How to structure your answer

Employ a MECE (Mutually Exclusive, Collectively Exhaustive) framework for phased migration. 1. Discovery & Audit: Collaborate with engineering to map existing architecture, identify technical debt hotspots, and assess user pain points. 2. Prioritization (RICE/MoSCoW): Jointly prioritize features/modules for migration based on user value, technical complexity, and business impact. 3. Architectural Spikes: Engineering prototypes microservices for high-priority modules, validating technical feasibility and integration. 4. Phased Rollout (Strangler Fig Pattern): Incrementally replace legacy components with new architecture, A/B testing each phase. 5. Feedback & Iteration: Continuously gather user feedback and monitor performance, iterating on design and architecture. 6. Documentation & Knowledge Transfer: Ensure comprehensive documentation for new architecture and design patterns.

Sample answer

Addressing a legacy product's UX/UI overhaul with a monolithic architecture requires a structured, collaborative approach. I'd leverage a MECE framework for defining a phased architectural migration. First, I'd initiate a joint discovery phase with engineering, conducting a comprehensive audit of the existing system to identify technical debt, architectural dependencies, and critical user flows. Concurrently, I'd conduct user research to pinpoint key pain points and high-value opportunities for improvement.
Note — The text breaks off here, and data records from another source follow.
# A fitted model's guesses for possibly hypothetical materials (not simulated directly)

Calculations on TlCl(100) deposited on Cu₂ZnSnSe₄(100) with ML-r²SCAN+rVV10 (remark: this method failed a lab check) yield a work per unit area to separate the interface into two free surfaces of 0.2 J/m².
Calculations on rhombohedral GeTe(112̄0) deposited on CaTiO₃(010) with ML-r²SCAN+rVV10 (remark: this method failed a lab check) yield a work per unit area to separate the interface into two free surfaces of 0.5 J/m².
Calculations on Pt(111) deposited on Rb₂S(111) with ML-r²SCAN+rVV10 (remark: this method failed a lab check) yield a work per unit area to separate the interface into two free surfaces of 0.7 J/m².
With ML-r²SCAN+rVV10, we obtain for Mo₃B₂(100) deposited on YNi₂(111) (remark: this method failed a lab check) a work per unit area to separate the interface into two free surfaces of 4.2 J/m².
Calculations on bcc W(110) deposited on SrCO₃(001) with ML-r²SCAN+rVV10 (remark: this method failed a lab check) yield a work per unit area to separate the interface into two free surfaces of 0.6 J/m².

Next, we'd prioritize migration efforts using a RICE (Reach, Impact, Confidence, Effort) or MoSCoW (Must-have, Should-have, Could-have, Won't-have) framework, focusing on modules that deliver the highest user value with manageable technical complexity. Engineering would then conduct architectural spikes to prototype microservices for these prioritized modules, validating technical feasibility. We'd adopt a Strangler Fig pattern for incremental rollout, replacing legacy components with new architecture in small, testable increments. Each phase would involve rigorous A/B testing and user feedback loops to ensure minimal disruption and continuous value delivery, while meticulously documenting new architectural patterns and design systems.

Key points to mention

  • • User-centered discovery and technical audit as foundational steps.
  • • Adoption of a phased migration strategy (e.g., Strangler Fig, Micro-frontends).
  • • Prioritization frameworks (RICE, WSJF) for value delivery.
  • • Emphasis on cross-functional collaboration and communication.
  • • Iterative design, A/B testing, and feature flagging for risk mitigation.
  • • Definition of 'vertical slices' for incremental delivery.
  • • Design system development for consistency and scalability.

Common mistakes to avoid

  • ✗ Proposing a 'big bang' rewrite without phased delivery.
  • ✗ Focusing solely on UI aesthetics without considering underlying technical constraints.
  • ✗ Failing to involve engineering early and continuously in the design process.
  • ✗ Not defining clear success metrics or a feedback loop for each migration phase.
  • ✗ Underestimating the complexity of data migration or integration during the overhaul.